Ireland publishes a climate change action plan

Words: Roger Milne
Climate change

The Irish Government has published its long-awaited climate action plan. It is designed to set the country on a trajectory to achieve net zero-carbon emissions by 2050.

Ministers stressed the need to change the way homes are heated, how the country is powered and the way the population travels. Significantly, more tree-planting is in prospect.

The plan commits the government to establish a new microgeneration scheme, allowing homeowners to generate their own electricity and sell what they don’t use back to the national grid.

The plan includes major policy shifts to enable a rapid decarbonisation of the country within 12 years, including targets for putting nearly one million electric vehicles on Irish roads as well as the retrofitting of 500,000 homes to make them more energy-efficient in a move that will see 400,000 heat pumps installed.

By 2030, 70 per cent of power generation will be from renewable energy – more than double the current position.

More cycle paths and park-and-ride facilities are planned, as are car-free city and urban centres – a prospect that is already worrying retailers.

The strategy will see a system of five-year carbon budgets and sector targets, underpinned by a new Climate Action Act. All major government investments and decisions will be carbon-proofed, ministers stressed.

Opposition parties criticised aspects of the plan as weak on detail. Green Party leader Eamon Ryan was especially critical of the transport elements of the plan. The Greens also criticised the absence of any costing for many key measures such as afforestation, retrofitting homes and a modal shift in transport.

But some environmental campaigners welcomed the announcement. Friends of the Earth claimed it was the “the biggest innovation in Irish climate policy in 20 years”.

And Taoiseach Leo Varadkar said: “Our approach will be to nudge people and businesses to change behaviour and adapt new technologies through incentives, disincentives, regulations and information. Our objective, as we plan for the future, is to transition to a low-carbon and climate-resilient society”.

What you need to do:
Using the article on Ireland's climate action plan, answer these short questions.
1. By what year is the country meant to achieve net zero-carbon emissions?
2. How many heat pumps will be installed as part of the move to retrofit homes?
3. Which group called the announcement "the biggest innovation in Irish climate policy in 20 years"?

Data segment:

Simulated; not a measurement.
{"series": "an interstitial at one place by the interface (at atom O214) in a stack of amorphous Al₂O₃ on amorphous InGa₃Zn₂O₈, by its element", "what_changes": "its element", "about": "These values are gathered from the members' own records, and the series may have further members that aren't given here. A pair of members is compared in the methods that have both. The methods disagree on it if two put it in opposite orders, each by more than any stated margin, and it's otherwise too close to tell if one is within that margin. Signs are counted likewise. A percentage is null where the mean size is within the margin. Agreement between methods doesn't show that they're right.", "quantities": [{"quantity": "the formation energy of charge +1, in eV, with atoms exchanged with their elements and the Fermi level at the valence edge of amorphous InGa₃Zn₂O₈", "methods_and_checks": ["Plane-wave PAW DFT, with waves that fade out about a cutoff of 510 eV and end at 561, the one k-point (¼, ¼, ¼) and 0.01 eV of Gaussian smearing. The meta-GGA r²SCAN and the screened hybrid HSE06 each relaxed all the atoms, at a fixed lattice. Each cell is a periodic stack of 200 to 350 atoms or so, and a charge's images are corrected for in a model of layered dielectrics. Each charge has the lowest form that a search found near that site with the charge kept at the defect. Where a level lies outside the stack's gap, one of its charges is only metastable, and may lie several eV over a form that gives its carrier to the bands. A layer's band edges are calculated apart, in the same functional on a k-mesh, and lined up by the potential at its inner atoms. They are the bulk material's, and lack a thin layer's confinement, though a monolayer's are those of the lone sheet. A crystal's have r²SCAN's shift from spin–orbit coupling, which nothing else has, and a glass's lie in the tails of its bands. Against 10 measured levels of dangling bonds at Si and SiC under SiO₂, HSE06 was 0.58 eV off on average (28% of the gap). That failed our check, as it did no better between like cases than predicting no change. On Si its +1/0 levels were on average 0.31 eV too low (28%), and its 0/−1 levels 0.13 eV too high (12%). On SiC those of a C adatom over a second-layer C, which may not be the measured centre, were 2.01 eV too high (62%). Against 46 measured levels of main-group defects in bulk crystals, placed in the middle of such stacks' channels, HSE06 gave a value for 43, and was 0.13 eV off on average (7% of the gap). That missed our marks, but beat predicting no change between like cases. Against 24 measured levels of transition metals placed likewise, HSE06 was 0.18 eV off on average (13% of the gap). That passed our check. Against 9 measured levels in insulators, which are less surely assigned, HSE06 gave a value for 7, and was 0.54 eV off on average (8% of the insulator's calculated gap), mostly too low. That missed our marks, but beat predicting no change between like cases. Against 36 measured valence offsets at insulators, HSE06 was 0.73 eV off on average (36% of their size), mostly too low. That missed our marks, but beat predicting no change between like cases. HSE06's isotropic hyperfine couplings were a median of 22% from 9 measured ones. That missed our marks, but beat predicting no change between like cases."], "members": [{"member": "interstitial H, 0.1 Å into the amorphous InGa₃Zn₂O₈ from interface 2, amorphous InGa₃Zn₂O₈ over amorphous Al₂O₃ (started beside O214)", "note": "In HSE06 these atoms have left their sites in the clean stack, by up to 1.5 Å: in charge +1, Zn48. The energies and levels of such a charge include that rearrangement.", "HSE06": -3.54, "HISS": -4.3, "r²SCAN": -2.53}, {"member": "interstitial O, 0.7 Å into the amorphous InGa₃Zn₂O₈ from interface 2, amorphous InGa₃Zn₂O₈ over amorphous Al₂O₃ (started beside O214)", "note": "In HSE06 these atoms have left their sites in the clean stack, by up to 1.8 Å: in charge +2, Zn48; in charge −1 and −2, O93. The energies and levels of such a charge include that rearrangement. In a cell of twice the area, charge +2 relaxed to other bonds, which is part of its change there.", "HSE06": -0.81, "HISS": -1.51, "r²SCAN": 0.0}], "agreement": {"margin": 0.05, "all methods": {"on_each_member's_sign": {"agree": 1, "disagree": 0, "too_close_to_tell": 1}, "on_each_pair's_order": {"agree": 1, "disagree": 0}}, "HISS against HSE06": {"on_each_member's_sign": {"agree": 2, "disagree": 0}, "on_each_pair's_order": {"agree": 1, "disagree": 0}, "mean_difference": -0.73, "mean_absolute_difference_as_percent_of_the_mean_size": 33.6, "mean_absolute_difference_in_changes_between_members_as_percent_of_their_mean_size": 2.2}, "r²SCAN against HSE06": {"on_each_member's_sign": {"agree": 1, "disagree": 0, "too_close_to_tell": 1}, "on_each_pair's_order": {"agree": 1, "disagree": 0}, "mean_difference": 0.91, "mean_absolute_difference_as_percent_of_the_mean_size": 41.8, "mean_absolute_difference_in_changes_between_members_as_percent_of_their_mean_size": 7.3}}}, {"quantity": "the formation energy of charge −1, in eV, with atoms exchanged with their elements and the Fermi level at the valence edge of amorphous InGa₃Zn₂O₈", "methods_and_checks": ["Plane-wave PAW DFT, with waves that fade out about a cutoff of 510 eV and end at 561, the one k-point (¼, ¼, ¼) and 0.01 eV of Gaussian smearing. The meta-GGA r²SCAN and the screened hybrid HSE06 each relaxed all the atoms, at a fixed lattice. Each cell is a periodic stack of 200 to 350 atoms or so, and a charge's images are corrected for in a model of layered dielectrics. Each charge has the lowest form that a search found near that site with the charge kept at the defect. Where a level lies outside the stack's gap, one of its charges is only metastable, and may lie several eV over a form that gives its carrier to the bands. A layer's band edges are calculated apart, in the same functional on a k-mesh, and lined up by the potential at its inner atoms. They are the bulk material's, and lack a thin layer's confinement, though a monolayer's are those of the lone sheet. A crystal's have r²SCAN's shift from spin–orbit coupling, which nothing else has, and a glass's lie in the tails of its bands. Against 10 measured levels of dangling bonds at Si and SiC under SiO₂, HSE06 was 0.58 eV off on average (28% of the gap). That failed our check, as it did no better between like cases than predicting no change. On Si its +1/0 levels were on average 0.31 eV too low (28%), and its 0/−1 levels 0.13 eV too high (12%). On SiC those of a C adatom over a second-layer C, which may not be the measured centre, were 2.01 eV too high (62%). Against 46 measured levels of main-group defects in bulk crystals, placed in the middle of such stacks' channels, HSE06 gave a value for 43, and was 0.13 eV off on average (7% of the gap). That missed our marks, but beat predicting no change between like cases. Against 24 measured levels of transition metals placed likewise, HSE06 was 0.18 eV off on average (13% of the gap). That passed our check. Against 9 measured levels in insulators, which are less surely assigned, HSE06 gave a value for 7, and was 0.54 eV off on average (8% of the insulator's calculated gap), mostly too low. That missed our marks, but beat predicting no change between like cases. Against 36 measured valence offsets at insulators, HSE06 was 0.73 eV off on average (36% of their size), mostly too low. That missed our marks, but beat predicting no change between like cases. HSE06's isotropic hyperfine couplings were a median of 22% from 9 measured ones. That missed our marks, but beat predicting no change between like cases."], "members": [{"member": "interstitial H, 0.1 Å into the amorphous InGa₃Zn₂O₈ from interface 2, amorphous InGa₃Zn₂O₈ over amorphous Al₂O₃ (started beside O214)", "note": "In HSE06 these atoms have left their sites in the clean stack, by up to 1.5 Å: in charge +1, Zn48. The energies and levels of such a charge include that rearrangement.", "HSE06": 4.01, "HISS": 4.53, "r²SCAN": 3.13}, {"member": "interstitial O, 1.6 Å into the amorphous InGa₃Zn₂O₈ from interface 2, amorphous InGa₃Zn₂O₈ over amorphous Al₂O₃ (started beside O214)", "note": "In HSE06 these atoms have left their sites in the clean stack, by up to 1.8 Å: in charge +2, Zn48; in charge −1 and −2, O93. The energies and levels of such a charge include that rearrangement. In a cell of twice the area, charge +2 relaxed to other bonds, which is part of its change there.", "HSE06": 3.07, "HISS": 3.53, "r²SCAN": 1.8}], "agreement": {"margin": 0.05, "all methods": {"on_each_member's_sign": {"agree": 2, "disagree": 0}, "on_each_pair's_order": {"agree": 1, "disagree": 0}}, "HISS against HSE06": {"on_each_member's_sign": {"agree": 2, "disagree": 0}, "on_each_pair's_order": {"agree": 1, "disagree": 0}, "mean_difference": 0.49, "mean_absolute_difference_as_percent_of_the_mean_size": 13.8, "mean_absolute_difference_in_changes_between_members_as_percent_of_their_mean_size": 6.4}, "r²SCAN against HSE06": {"on_each_member's_sign": {"agree": 2, "disagree": 0}, "on_each_pair's_order": {"agree": 1, "disagree": 0}, "mean_difference": -1.07, "mean_absolute_difference_as_percent_of_the_mean_size": 30.4, "mean_absolute_difference_in_changes_between_members_as_percent_of_their_mean_size": 41.5}}}]}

Task response:
1. 2050
2. 400,000
3. Friends of the Earth